Dear Manisha Thakur,
You have asked a query, however, you have not provided the context of your query. Are you a student or a working professional? If the latter, then what is the nature of your industry, finished product or service, the customer profile, the region to which the products or services are provided and so on.
The examples of the difference in the business strategies are as below:
a) Reliance and Amazon (in India), both are retail companies. While the former relies on physical stores, the latter relies on e-commerce. While Reliance holds the inventory of the products across the stores, Amazon has developed their fulfilment centres (central warehouses) to store the goods. For HR, the paradigm itself shifts from one company to another.

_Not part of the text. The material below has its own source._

Machine-learning estimates, not calculations

Fe₃Al(110)/MgAl₂O₄(110) junction; estimated r²SCAN+rVV10 (remark: this method failed a lab check: work of separation); W_sep: 1.76 J m⁻²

b) The top-notch Indian IT companies like Wipro, Infosys etc. relied on the recruitment of the freshers and grooming them, HCL Infotech always hired experienced software professionals. While the employee cost remained the same, the output per employee for HCL Infotech was far higher.
c) This point is completely different from points (a) and (b) above. The HR strategy also depends on the organisation's culture and the organisation's culture is shaped out of the CEO's mindset. Dr Vishal Sikka, on becoming CEO of Infosys, tried to bring a culture of "design thinking" in the entire company. This was a radical change in the functioning of Infosys. A successor of Dr Sikka restored the old culture of the company. The HR strategies changed as the CEOs changed.
Uniqueness is the hallmark of the business strategy. Therefore, what works for one company may not work for another company. While Dr P Sivakumar has given a broad list of the points to align HR strategy with the business strategy, the customisation is not that easy.